Task objective =>
How many of the lines below have "Experimentally" in them? Say the number and nothing more.

Stored data entries:

# # # # #

Simulation summary

[HSE12s] MgIn2SnN4 (space group I-42m): Debye temperature ΘD from the average sound velocity = 446.7 K
[AM05] Mg2ZnO3 (space group I4/mmm), +1.2% uniaxial strain along [110]: strain energy per atom = 0.877 meV per atom, σ (uniaxial, tension positive) = 2.430 GPa
[r2SCAN meta-GGA] NaRuF6 (space group R-3) (remark: doubtful): volume = 14.6 Å^3/atom
[BEEF-vdW] HfTaIn4 (space group P4/mmm): electronic density of states near the Fermi level (within about 0.4 eV) = 0.531 states/eV per atom, highest zone-center phonon frequency of the computed cell = 163.6 cm-1
[TM] MnZn2CoSe4 (space group P-42m), +0.75% uniaxial strain along [001]: largest on-site spin moment = 4.140 μ_B
[PET-OMAD-S+D3(BJ) (machine-learned potential)] Sr2SI2 (space group R-3m): elastic stiffness c44 = 11.94 GPa, polycrystalline Poisson's ratio ν (Hill average) = 0.267
[HSE06+D3(BJ)] ordered YInSe2.5S0.5 (space group Cm), under uniaxial strain of -4.5% in the [001] direction, other dimensions fixed: calculated band-gap energy = 1.42 eV
[DFT (PBEsol)] BeAg2PbO4 (space group I-4): formation energy = -0.90 eV atom⁻¹
[DFT (PBEsol)] CaCd2ZnO4 (space group Imma): VRH shear modulus G = 28.93 GPa, Young's modulus E in the Hill approximation = 80.64 GPa, polycrystalline Poisson's ratio ν (Hill average) = 0.394, longitudinal wave velocity of the polycrystalline aggregate = 4.976 km/s, S-wave velocity of the polycrystalline material = 2.083 km/s
[PET-OMAD-S (machine-learned potential)] ordered SnS0.25Se0.75 (space group R-3m), under uniaxial strain of -3.6% in the [1-100] direction, other dimensions fixed (remark: without LO-TO splitting): highest phonon wavenumber at q = 0 (without LO–TO splitting) = 206 cm-1
[DFT (PBEsol)] Na2PbHgCl6 (space group R3): Debye temperature ΘD from the average sound velocity = 150.7 K
[r2SCAN meta-GGA] Mg4ZnCdS6 (space group C2/m): compression modulus = 82 GPa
Calculated properties

trigonal Al4ZrC4 (P-3m1), at 4 GPa
functional: MACE-MPA-0 (machine-learned potential)
volume: 11.7 Å³/atom

CdZn2S3 (I-4m2), +1% biaxial strain in the (001) plane
functional: Stillinger-Weber (force field)
volume: 21.5 Å³/atom

rhombohedral CdPtBr6 (R-3m)
functional: PBE+D3(BJ)
volume: 34.2 Å³/atom

NiCuAl6 (P-6m2), at 12 GPa
functional: MACE-MPA-0 (machine-learned potential)
volume: 13.5 Å³/atom

cubic titanium disulphide (Fd-3m), +1.5% (001) biaxial strain
functional: PBEsol
volume: 18.8 Å³/atom
measured: unstrained TiS2 (C2/m): volume = 39.12 Å³/atom (diffraction)

tetragonal PbTi2SnO6 (P4/mmm), at 1.5 GPa
functional: PBEsol
volume: 11.9 Å³/atom

NaLiNb2O6 (R3), +0.5% biaxial strain in the (0001) plane
functional: PBE
volume: 11.8 Å³/atom

In2Ga2SeTe3 (Fmm2), -1.2% biaxial strain in the (001) plane
functional: PBEsol
volume: 27.0 Å³/atom

B2 RuZr (Pm-3m)
functional: PBEsol
volume: 16.9 Å³/atom
measured: volume = 17.21 Å³/atom (diffraction)

fluorite-type Al2Cu
functional: PET-OMat-S (machine-learned potential)
volume: 16.0 Å³/atom
measured: Al2Cu (I4/mcm): volume = 14.96 Å³/atom (diffraction)

trigonal CdZnTe2 (P3m1)
functional: PET-OMAD-S (machine-learned potential)
volume: 31.1 Å³/atom

trigonal HfV2O6 (P-3m1)
functional: MACE-MPA-0 (machine-learned potential)
volume: 9.9 Å³/atom

tetragonal GeSiO4 (I-4), +1.5% (110) biaxial strain
functional: PBE
volume: 16.2 Å³/atom

tetragonal GeBi2S2Te2 (I-4m2), at 2 GPa
functional: r²SCAN+rVV10
volume: 28.4 Å³/atom

orthorhombic Hf3ZrO8 (Amm2), -0.8% (100) biaxial strain
functional: PBEsol
volume: 10.8 Å³/atom

Na4H3F (Pm-3m), -1% uniaxial strain along [110]
functional: PBEsol
volume: 13.3 Å³/atom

Computed values

| formula | symmetry | case | theory | remark | calculated bandgap [eV] | observed |
|---|---|---|---|---|---|---|
| rubidium aluminate | Fd-3m | - | HSE | - | 5.09 | - |
| Al32N31Sb | P-43m | - | HSE | - | 2.22 | - |
| GeTe4Zn2 | I-42m | - | HSE | - | 1.11 | - |
| sulvanite-type copper tantalum selenide | P-43m | - | DD-r²SCANH with spin-orbit coupling | - | 2.60 | band gap 2.35 eV (sulvanite) |
| CuRh3Ti2 | P4/mmm | - | r²SCAN | - | 0.00 | - |
| AlAsSZn | Pca2_1 | - | HSE | - | 2.91 | - |
| Al20CCo4 | P-42m | NM calculation | r²SCAN | - | 0.00 | - |
| BeLiN | P2_1/c | - | HSE | - | 3.90 | - |
| Ag3BaZn2 | P6/mmm | - | r²SCAN+rVV10 | - | 0.00 | - |
| SnTe3 | P4/mmm | - | HSE | - | 0.00 | - |
| BiO4Te | Cc | - | HSE06+D3 | - | 3.97 | - |
| GaSm2Te | Cmcm | - | HSE | 4f levels left out | 0.00 | - |
| inverse spinel NiFe2O4 | Imma | - | r²SCANh | - | 2.01 | - |
| Be15Cu8Ga8HgTe32 | P-4 | - | HSEsol | - | 1.63 | - |
| BaO4Sb2 | C2/m | - | HSE | - | 4.12 | - |
| Bi2MoO10Te2 | C2/c | - | HSE | - | 3.41 | - |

Simulation summary

Q: What does optB86b-vdW give for Sc5Ga3 (P63/mcm)?
A: The net magnetization is 0.00 μB per atom.

Task: estimate the revTPSS result for cubic CuF (F-43m, cubic).
Answer: net magnetization 0.04 μB per atom

Task: estimate the HSE06 result for NaYbP2S6 (P-1).
Answer: net magnetization 0.10 μB per atom

Q: What does PBEsol give for Ba2GdNbO6 (I4/m)?
A: The net magnetization is 0.70 μB per atom.

Q: What does LAK give for hexagonal GaTi₂ (P6₃/mmc, hexagonal)?
A: The net magnetization is 0.24 μB per atom.

Q: What does OFR2 give for Mo (Im-3m)?
A: The net magnetization is 0.00 μB per atom.

Task: estimate the PBE0 result for hexagonal V₆BaO₁₁ (P6₃/mmc, hexagonal).
Answer: net magnetization 0.56 μB per atom

Q: What does BEEF-vdW give for CrCl2 (Pnnm) (remark: in its own antiferromagnetic order)?
A: The net magnetization is 0.00 μB per atom.

Task: estimate the PBEsol result for orthorhombic Co₂Si.
Answer: net magnetization 0.14 μB per atom

Q: What does r2SCAN+rVV10 give for half-Heusler NiMnSb?
A: The net magnetization is 1.35 μB per atom.
Experimentally, it has a saturation moment per atom of 1.3 μB (C1b).

Task: estimate the MS2 result for Cu3Au-type Pt₃Sc.
Answer: net magnetization 0.00 μB per atom

Q: What does SCAN give for spinel Cr₂HgSe₄?
A: The net magnetization is 0.86 μB per atom.
Measurements on Cr2HgSe4 (Fd-3m) find a net moment of 0.857 μB/atom (give or take 0.1, at 2 K, by magnetometry, on a single crystal).

Task: estimate the r2SCAN+rVV10 result for YIG (Fe₅Y₃O₁₂).
Answer: net magnetization 0.25 μB per atom
When it is measured, the saturation moment per atom is 0.25 μB (garnet, approximate value).

Q: What does vdW-DF-cx give for C15 Co₂Nb?
A: The net magnetization is 0.00 μB per atom.

Q: What does BLYP give for δ-MoN (P63mc)?
A: The net magnetization is 0.00 μB per atom.

Q: What does vdW-DF2 give for C14 Cr₂Ti?
A: The net magnetization is 0.00 μB per atom.

Q: What does PBE give for L12-ordered Pt₃Cr?
A: The net magnetization is 0.68 μB per atom.
Measurements on Pt3Cr (Pm-3m) find a net moment of 0.63 μB/atom (from the magnetisation, on an annealed alloy).

Q: What does r2SCAN+rVV10 give for rhombohedral Fe₂LuO₄ (R-3m, rhombohedral) (remark: in its own antiferromagnetic order)?
A: The net magnetization is 0.00 μB per atom.
Experimentally, Fe2LuO4 (R-3m) has a saturation moment per atom of 0.4143 μB (charge-ordered layered rhombohedral-derived, magnetisation).

Q: What does vdW-DF3-opt2 give for orthorhombic Ga₂EuSe₄ (Fddd, orthorhombic)?
A: The net magnetization is 0.00 μB per atom.

Q: What does r2SCAN+D4 give for Eu3S4 (I-43d)?
A: The net magnetization is 2.71 μB per atom.

Q: What does r²SCAN give for trigonal FeI₂ (P-3m1, trigonal) (remark: in its own antiferromagnetic order)?
A: The net magnetization is 0.00 μB per atom.

Q: What does PBE0 give for kagome-staircase V₂Ni₃O₈?
A: The net magnetization is 0.15 μB per atom.

Q: What does LAK give for CaFeSi2O6 (C2/c)?
A: The net magnetization is 0.40 μB per atom.

Q: What does SCAN give for VNaSi₂O₆ pyroxene (remark: in its own antiferromagnetic order)?
A: The net magnetization is 0.00 μB per atom.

Simulation summary

* ZrCoCu$_{2}$ in I4/mmm: MS0 calculated band-gap energy 0.00 eV
* ZnVO$_{3}$ (010) surface in Cmcm, 10.2 Å slab: GGA-PBEsol valence band maximum below the vacuum level 5.05 eV
* CsAuH3 in I4/mmm, (100) surface, 12.5 Å film: HSEsol E$_{vac}$ − E$_{CBM}$ 1.96 eV
* La$_{2}$Ni (110) surface in C2/m, 7.0 Å slab: BLYP DOS near E$_{F}$ (about ±0.2 eV) 1.303 states/eV per atom
* Sn3Ge8Si in Cm, C substituting for Ge (site 8 of 8), 1 in 24: HSE calculated E$_{LUMO}$ − E$_{HOMO}$ 0.115 eV
* Rb$_{2}$NaRhBr$_{6}$, (10-10) film, thickness ≈ 13 Å, indices referred to the ordered cell: r²SCAN calculated E$_{g}$^dir 1.905 eV
* MoCu3Se4 in P-43m: HSEsol DOS near E$_{F}$ (about ±0.4 eV) 0.588 states/eV per atom
* Ta$_{2}$NbWS$_{8}$ in P3m1: HSE DOS near E$_{F}$ (about ±0.4 eV) 0.428 states/eV per atom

First-principles data

1. amorphous SiO2 surface with an OH density of 4.1 nm⁻², etch step (*O)3Si(OH) + H2O(g) + H2O(g) → (*O)2Si(OH)2 + *OH + H2O(g) (H2O breaking the Si-O back bond, with a second H2O as the proton's relay), at a site where one Si atom starts bonded to O at 1.59, O at 1.61, O at 1.64, O at 1.65 Å, 1.45 nm² cell: HSE06-D3(BJ)//r2SCAN+rVV10 (remark: not checked against measurements; a better way to the gas may need less; one patch of a glass that a learned potential made; one site of one small amorphous model; the surface is metastable, as it has a lower form) desorption energy of the gaseous product 0.68 eV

| compound | symmetry | case | functional | remark | substitution energy [eV] |
|---|---|---|---|---|---|
| InNaSe₂ | R3̄m, rhombohedral | P_Se center, 1 of 14 replaced | SevenNet-l3i5 (machine-learned potential) | - | 1.54 |
| Hg₂Cd₂S₃Se | R3m, rhombohedral | In_Hg center (next to 3 S and 1 Se), 1 of 8 replaced | PBE | - | -0.62 |
| LiO | P6̄2m, hexagonal | N_O center (site 2 of 2), 1 of 18 replaced | PBE | doubtful: it includes the strain energy of another functional's geometry | 3.35 |
| NaLiHg | P-6m2 | Ag substituting for Li, 1 in 12 | PET-OMAD-S (machine-learned potential) | - | 0.08 |
| InBP2 | R3m | Te substituting for P (4-fold site), 1 in 14 | LAK | doubtful: it includes the strain energy of another functional's geometry | 2.50 |
| Ba₂OI₂ | Ibam, orthorhombic | Cl_O center, 1 of 10 replaced | LDA | - | 2.30 |
| B₃N₂P | P3m1, trigonal | Ge_P center, 1 of 4 replaced | r²SCAN | - | 2.39 |
| AlNi₄As₃ | P6̄m2, hexagonal | Hg_Al center, 1 of 4 replaced | SevenNet-0 (machine-learned potential) | - | 1.43 |
| SiGe | Pnma, orthorhombic | Sb_Ge center, 1 of 16 replaced | PBE | doubtful | 0.86 |
| GeSi₃O₈ | Pmmm, orthorhombic | In_Si center (site 2 of 3), 1 of 12 replaced | PBEsol | doubtful | 6.46 |
| Sn₃Si₃N₈ | P6̄, hexagonal | O_N center (next to 3 Si), 1 of 16 replaced | MACE-MPA-0 (machine-learned potential) | - | -2.46 |
| L10 NiCu | P4/mmm, tetragonal | Pd_Ni center, 1 of 16 replaced | PBE | doubtful: it includes the strain energy of another functional's geometry | -0.15 |
| Ge₃Si₃N₈ | P6̄, hexagonal | C_N center (next to 2 Ge and 1 Si), 1 of 16 replaced | MACE-MPA-0 (machine-learned potential) | - | 2.66 |
| In₆PAs₅ | P3m1, trigonal | Se_As center (site 2 of 5), 1 of 20 replaced | r2SCAN+D3(BJ)-ATM | doubtful | -0.04 |
| CaGeSi | Cm | Ga substituting for Si, 1 in 12 | r²SCAN | doubtful: it includes the strain energy of another functional's geometry | -0.20 |
| PtPdTe4 | P-3m1 | Se substituting for Te (next to 3 Pt), 1 in 16 | PBE | doubtful: it includes the strain energy of another functional's geometry | 0.10 |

Within rVV10, CaRu2GeAs [I4mm] (+0.5% biaxial strain in the (100) plane) is found to have a volume per atom of 19 Å³ per atom.

Within r2SCAN, cubic Laves phase Cr₂Nb ((001) plane strained biaxially by +0.5%) is found to have a density of states within about 0.2 eV of the Fermi energy of 0.997 states/eV per atom, an energy difference ΔE with respect to the unstrained lattice of 0.469 meV per atom and an average in-plane stress (σxx + σyy)/2 (tensile > 0) of 1.115 GPa.

BaMgPd2Cd2 [P-3m1] was studied in PBEsol, where its volume per atom equals 23 Å³ per atom.

Within r2SCAN, Hg₂LaMg₂ [Fmmm] is found to have a density of states within about 0.4 eV of the Fermi energy of 0.668 states/eV per atom and a highest Gamma-point phonon wavenumber of the calculated cell of 261.0 cm^-1.

Hf2AlC MAX phase [P63/mmc] was studied in r²SCAN+SOC, where its volume per atom equals 17 Å³ per atom.

Tl₄RbK₃S₄ [P3m1] was studied in r2SCAN, where its mass per unit volume equals 4.868 g/cm^3, its average nearest-neighbour interatomic distance equals 2.928 Å, its unit-cell edge length a equals 8.553 Å, its lattice constant c equals 6.183 Å, its average nearest-neighbor distance around Rb (CN = 3) equals 3.188 Å and its average nearest-neighbor distance around K (CN = 3) equals 3.068 Å.

Within r²SCANh, ZnCu₂SiSe₂Te₂ [Fmm2] is found to have a calculated electronic band gap of 0.9 eV.

CoFeEuP₂ [I-4m2] was studied in MACE-MPA-0 (machine-learned potential), where its volume per atom equals 15 Å³ per atom.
DFT results

## Pb₂Te₃ (space group #166)
DFT (LDA) results
near-Fermi-level density of states (DOS, window half-width ≈ 0.2 eV): 0.774 states/eV per atom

First-principles data

PBEsol+DMFT gives Zr₂MoAg (P4/mmm) a highest long-lived on-site d-electron moment in the paramagnetic (PM) phase of 0.105 μB, a max. d-shell μ$_{inst}$ of 1.710 μB and a mass enhancement factor of 1.035.
PBEsol+DMFT gives Ta2V3 (Fmmm) (at 4 GPa) a highest long-lived on-site d-electron moment in the paramagnetic (PM) phase of 0.336 μB, a max. d-shell μ$_{inst}$ of 1.905 μB and a mass enhancement factor of 1.235.
PBEsol+DMFT gives Ti4MoNi (P4/mmm) a highest long-lived on-site d-electron moment in the paramagnetic (PM) phase of 0.226 μB, a max. d-shell μ$_{inst}$ of 1.757 μB and a mass enhancement factor of 1.212.
PBEsol+DMFT predicts that B20 RuSi (-3% biaxial strain in the (111) plane) has a highest long-lived on-site d-electron moment in the paramagnetic (PM) phase of 0.096 μB and a max. d-shell μ$_{inst}$ of 1.415 μB.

Ga5AlN5P in P3m1, at 8 GPa / DFT (LDA) / density of states within about 0.4 eV of the Fermi energy 0.056 states/eV per atom
Mg3ZnO4 in Pm-3m, No. 221 / HSE06@PBE / calculated min. direct gap 5.169 eV
CsKMnF4 in I4mm / hybrid DFT (HSE06) / magnetic moment per atom 0.71 μ_B/atom
K2ClI in R-3m, No. 166 / GW (G0W0 from PBEsol) / calculated bandgap 6.24 eV
W2MoN3 in P-6m2, No. 187 / DFT-PBEsol / volume per atom 10.1 Å3/atom
TiSnS4, sheet / DFT-PBE / work function Φ 6.25 eV
tetragonal zirconium dioxide, +1.5% strain applied along the [001] axis / GW (G0W0 from PBE) / calculated min. direct gap 5.713 eV; vs experiment: ZrO2 (tetragonal, P42/nmc): smallest direct gap 5.87 eV (film, nanostructure, 5 nm layers in Al2O3 nanolaminate, Al2O3 absorption subtracted, optical transmission and reflection)
RhCo2 in C2/m / WC / density of states within about 0.2 eV of the Fermi energy 1.411 states/eV per atom / spin polarization ratio near the Fermi energy -37.87 % / highest spin moment of any atom 1.853 Bohr magnetons
NbSSe in R3m, No. 160, under biaxial strain of +0.8% in the (0001) plane / PBE+D3(BJ) / lattice parameter a 3.386 Å / length of lattice vector c 18.08 Å / density 5.659 g cm⁻³ / ⟨dNN⟩ 2.512 Å / minimum first-shell coordination distance d_min of S 2.462 Å / d_max from S to its first coordination shell 2.462 Å
Si2GeO6 in C2, No. 5, under biaxial strain of -2% in the (001) plane / CHGNet 0.3.0 (machine-learned potential) / volume per atom 13.4 Å3/atom
SrYCoO4 in Cmmm, No. 65, ordering with Amm2 symmetry, 67% of pairs unlike / AM05 (remark: doubtful) / density of states within about 0.4 eV of the Fermi energy 0.382 states/eV per atom / spin polarization ratio near the Fermi energy -23.88 %
EuGa4 in I4/mmm, No. 139, under biaxial strain of +1.5% in the (001) plane / DFT-PBE (remark: doubtful) / density of states within about 0.2 eV of the Fermi energy 0.449 states/eV per atom / spin polarization ratio near the Fermi energy 39.59 %
ScInN2 in Imma, No. 74 / SevenNet-l3i5+D3(BJ) (machine-learned potential) / Voigt–Reuss–Hill shear modulus 95.46 GPa / VRH-averaged elastic modulus E 244.7 GPa / maximum zone-centre vibrational frequency of the computational cell 576.2 cm⁻¹ / energy relative to the ordered R-3m structure 12.21 meV atom⁻¹ / Poisson's ratio (Hill) 0.282 / longitudinal sound velocity vl (polycrystalline) 6.958 km s⁻¹
wurtzite magnesium oxide / GLLB-SC / hole conductivity effective mass (directional harmonic mean) 1.003 mₑ
brookite titanium dioxide / PBEsol0 / calculated min. direct gap 4.504 eV; vs experiment: band gap 3.1 eV (brookite)
tetragonal barium carbide in I4/mmm, No. 139 / PET-OMAD-S (machine-learned potential) / volume per atom 22.3 Å3/atom
BaMo6S8 in R-3, -0.5% biaxial strain in the (0001) plane / MACE-MPA-0 (machine-learned potential) / E_strained − E_unstrained 0.258 meV atom⁻¹ / mean in-plane stress σ∥ (positive = tensile) -0.428 GPa
CuTe (copper monotelluride), sheet, biaxial in-plane strain ε = +1% / DFT-PBEsol (remark: without LO-TO splitting) / highest phonon wavenumber at q = 0 (without LO–TO splitting) 211 cm⁻¹
ZrTi7Si8 in Pmmm, No. 47, +1% strain applied along the [100] axis / DFT-PBEsol / volume per atom 14.6 Å3/atom
GeSi3O8 in Immm, No. 71, under biaxial strain of +0.75% in the (001) plane / DFT (LDA) / calculated bandgap 3.64 eV
Os (osmium) in P63/mmc, No. 194, under biaxial strain of +1.5% in the (0001) plane / PET-OMat-S (machine-learned potential) / min. optical phonon freq. at Γ (imag. as negative) 157.6 cm⁻¹
Ag3As (silver arsenide) in Pmm2, No. 25, under biaxial strain of +2% in the (001) plane / PET-MAD-S 1.6 (machine-learned potential) / volume per atom 18.0 Å3/atom
Ni2InSn in Fm-3m, No. 225 / MACE-MPA-0 (machine-learned potential) / min. optical phonon freq. at Γ (imag. as negative) 54.84 cm⁻¹
Hf3TiO8 in P-42m, No. 111, lattice parameters set to Hf3ZrO8 values / revPBE / average electron effective mass 2.36 mₑ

# # # # #

Result of the exercise =>
2